Published onFebruary 13, 2018

  • In a Facebook group, HUAWEI recruited people to leave “reviews” of the Mate 10 Pro on Best Buy’s website.
  • Since the beginning of the contest, there have been dozens of fake “reviews” on Best Buy, and the Mate 10 Pro is not even out yet.
  • HUAWEI says that there was an internal miscommunication and is working on removing posts by participants where it isn’t disclosed they participated in the review program.

According to 9to5Google, HUAWEI recruited people to write fake Mate 10 Pro reviews on Best Buy. The phone has not even launched yet in the US.

The HUAWEI Mate 10 Pro was supposed to be the Chinese manufacturer’s big splash in the highly lucrative US market. In terms of specs, the Mate 10 Pro has everything that a modern Android flagship must have: a large AMOLED display, dual-lens camera, octa-core processor, 6 GB of RAM, a beefy battery, and water resistance. HUAWEI even managed to partner up with Verizon and AT&T to offer its flagship to US consumers.
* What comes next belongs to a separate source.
optB88-vdW. That rate is an upper bound, and the pressure can be several powers of ten off, so any etching, onset or end of growth there is unsure. In rev-vdW-DF2 TaI5's dose is over 10,000 times its vapour pressure at 50 °C, so it would probably just condense there. The model doesn't let it, so any growth there may be false. In rev-vdW-DF2 at 350 to 400 °C a dose converts or removes nearly all of the main solid in the one layer within reach, so with a deeper reach it might go on.", "rev-vdW-DF2": 0.0, "r²SCAN+rVV10": 0.0, "optB88-vdW": 0.0, "RPBE": 0.0}], "agreement": {"margin": 25.0, "all methods but RPBE": {"on_each_member's_sign": {"agree": 0, "disagree": 0, "too_close_to_tell": 9}, "on_each_pair's_order": {"agree": 0, "disagree": 0, "too_close_to_tell": 36}}, "all methods": {"on_each_member's_sign": {"agree": 0, "disagree": 0, "too_close_to_tell": 9}, "on_each_pair's_order": {"agree": 0, "disagree": 0, "too_close_to_tell": 36}}, "r²SCAN+rVV10 against rev-vdW-DF2": {"on_each_member's_sign": {"agree": 0, "disagree": 0, "too_close_to_tell": 9}, "on_each_pair's_order": {"agree": 0, "disagree": 0, "too_close_to_tell": 36}, "mean_difference": 0.0, "mean_absolute_difference_as_percent_of_the_mean_size": null, "mean_absolute_difference_in_changes_between_members_as_percent_of_their_mean_size": null}, "optB88-vdW against rev-vdW-DF2": {"on_each_member's_sign": {"agree": 0, "disagree": 0, "too_close_to_tell": 9}, "on_each_pair's_order": {"agree": 0, "disagree": 0, "too_close_to_tell": 36}, "mean_difference": 0.0, "mean_absolute_difference_as_percent_of_the_mean_size": null, "mean_absolute_difference_in_changes_between_members_as_percent_of_their_mean_size": null}, "RPBE against rev-vdW-DF2": {"on_each_member's_sign": {"agree": 0, "disagree": 0, "too_close_to_tell": 9}, "on_each_pair's_order": {"agree": 0, "disagree": 0, "too_close_to_tell": 36}, "mean_difference": 0.0, "mean_absolute_difference_as_percent_of_the_mean_size": null, "mean_absolute_difference_in_changes_between_members_as_percent_of_their_mean_size": null}}}]}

That is, until the two carriers scrapped their plans to sell HUAWEI phones in the US entirely due to growing political concerns that Chinese phones may pose a security threat.

While HUAWEI has other means to sell the Mate 10 Pro in the US, losing two of the largest US carriers in a market that is dictated by carrier partnerships comes as a substantial blow. How do you sell a relatively unknown phone in a highly competitive market without the help of carriers? By asking people to write fake reviews, apparently.
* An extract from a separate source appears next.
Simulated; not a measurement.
{"formula": "Cs3Rb2UO6", "space_group": "C2/m", "property": "electric field gradients and quadrupole couplings", "method": {"name": "r²SCAN", "program": "dft", "known_error": "In our tests on 74 crystals, none a known magnet or with a U, 83 quadrupole couplings lay typically 10% from the measured ones, but small ones can be far off, and in four salts with nearly degenerate d orbitals Fe's Mössbauer splittings were mostly 1.6 to 3 times too large."}, "notes": ["The gradients are for atoms at rest. Vzz is the tensor's principal value of largest size. A coupling is the size of eQVzz/h, for the isotope's tabulated quadrupole moment Q (Stone, IAEA, INDC(NDS)-0833, 2021). A site's number counts its element's sites in the structure's order.", "Spin–orbit coupling is left out, which can move the gradients at and beside U. In our tests it moved some heavy elements' by next to nothing, and Bi's in Bi₂Se₃ by over half.", "The gradients are those of the magnetic state, whose order, uneven filling of the orbitals or slight distortion can give a site a gradient or an asymmetry that the structure's symmetry forbids. Where it makes a site's atoms differ, the largest is given. An NQR line leaves out the hyperfine field of that order, which would split it.", "The remaining notes are on the crystal's structure and ground state.", "Without a U, r²SCAN can turn an insulating oxide or halide with moments into a metal.", "r²SCAN can give a metal moments that are too large, or that the real one lacks, and can choose the wrong order."], "caution": "The crystal's structure or ground state is in some doubt; see the notes after the results.", "values": {"sites": {"Cs1": {"Vzz_1e21_V_per_m2": -28.2, "asymmetry": 0.21, "isotope": "133Cs", "quadrupole_coupling_size_MHz": 2.34, "highest_NQR_line_MHz": 0.5}, "Cs2": {"Vzz_1e21_V_per_m2": -16.9, "asymmetry": 0.39, "isotope": "133Cs", "quadrupole_coupling_size_MHz": 1.4, "highest_NQR_line_MHz": 0.295}, "Rb": {"Vzz_1e21_V_per_m2": 8.89, "asymmetry": 0.14, "Vzz_axis": "at 66° to its shortest bond (to O)", "isotope": "87Rb", "quadrupole_coupling_size_MHz": 28.7, "highest_NQR_line_MHz": 14.4}, "U": {"Vzz_1e21_V_per_m2": null}, "O1": {"Vzz_1e21_V_per_m2": 5.16, "asymmetry": 0.09, "isotope": "17O", "quadrupole_coupling_size_MHz": 3.19, "highest_NQR_line_MHz": 0.957}, "O2": {"Vzz_1e21_V_per_m2": 5.81, "asymmetry": 0.07, "isotope": "17O", "quadrupole_coupling_size_MHz": 3.59, "highest_NQR_line_MHz": 1.08}}}, "structure": {"cell": {"a": 6.865, "b": 11.811, "c": 6.998, "beta": 108.42}, "sites": [["Cs", "2a", 0, 0, 0], ["Cs", "4g", 0, 0.3286, 0], ["Rb", "4h", 0, 0.1658, 0.5], ["U", "2d", 0, 0.5, 0.5], ["O", "4i", 0.3226, 0, 0.693], ["O", "8j", 0.1834, 0.3791, 0.6839]], "relaxed_in": "r²SCAN", "starting_structure": "a calculated one from the Alexandria database"}, "ground_state": {"method": "r²SCAN", "program": "dft", "energy_above_hull_meV_per_atom": 47, "magnetic_order": "ferromagnetic", "kind_of_order_is_decided_in_this_method": false}, "notes_on_the_results": {"notes": ["In 10²¹ V/m², Vzz comes out as +115 (asymmetry 0.01) at U. That isn't given as a value, since the f shell may be partly filled, and this calculation can't be relied on for which of its orbitals are filled.", "At Cs1, Cs2, O1 and O2, a coarser mesh of k-points may change the gradient by up to a quarter, or by 0.04 × 10²¹ V/m² where it is small.", "The remaining notes are on the crystal's structure and ground state.", "The magnetic order is undecided, since a rougher run with opposed spins, which are slight within the atomic spheres, ended near or below parallel spins and wasn't followed up.", "The ground state's Fermi level lies about 0.2 eV below a gap of about 2.2 eV, with 1 hole between them for every 12 atoms.", "Spin–orbit coupling takes the ground state's density of states at the Fermi level from 0.24 to 0.36 per eV per atom."]}, "run_times": {"this_property": ["r²SCAN single point with electric field gradients, 2 runs (12 atoms, spin-polarised): 98 s (336 k-points) and 2.3 min (720 k-points) on 16 vCPUs (Intel Xeon)."]}}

The Chinese electronics manufacturer owns a private Facebook group comprising 60,000 members. On January 31, it held a contest where people were asked to explain why they want to own the Mate 10 Pro on Best Buy’s website for a chance to test the device. As you can see, the post does not direct online users to write reviews per se, but when you go to Best Buy’s website, most of the 108 comments are apparently just that: reviews. Most are posted after January 31, the day the contest began, and they describe in detail how the Mate 10 Pro is the best smartphone in the market. The device has an excellent 4.8 stars rating from 71 ratings. Mind you, the Mate 10 Pro has not been released in the US yet.

“Unbeatable smart phone [sic] of the year,” “loving this phone’s camera,” “great new flagship phone,” “great phone that puts Samsung to shame” are some of the comments found on the website.

We’ve reached out to HUAWEI, and the company spokesperson replied, explaining that there were two different campaigns in motion at the same time. One was designed to get more users to sign up to the beta program, and the other was to elicit feedback from Mate 10 Pro beta users on sales channels. According to the company, there was an internal miscommunication, and the social media manager made the mistake of directing everyone in the Facebook group to leave “reviews” on Best Buy:

Huawei’s first priority is always the consumer and we encourage our customers to share their experiences with our devices in their own voice and through authentic conversation. We believe there is confusion around a recent social media post reaching out to recruit new beta testers. While there are reviews from beta testers with extensive knowledge of the product, they were in no way given monetary benefits for providing their honest opinions of the product. However, we are working to remove posts by beta testers where it isn’t disclosed they participated in the review program.

Whether you think HUAWEI’s explanation holds water or not, the potential benefits of the move are outweighed by the negative publicity the stunt created for the company. Simply put, HUAWEI, a top three global manufacturer, should have known better.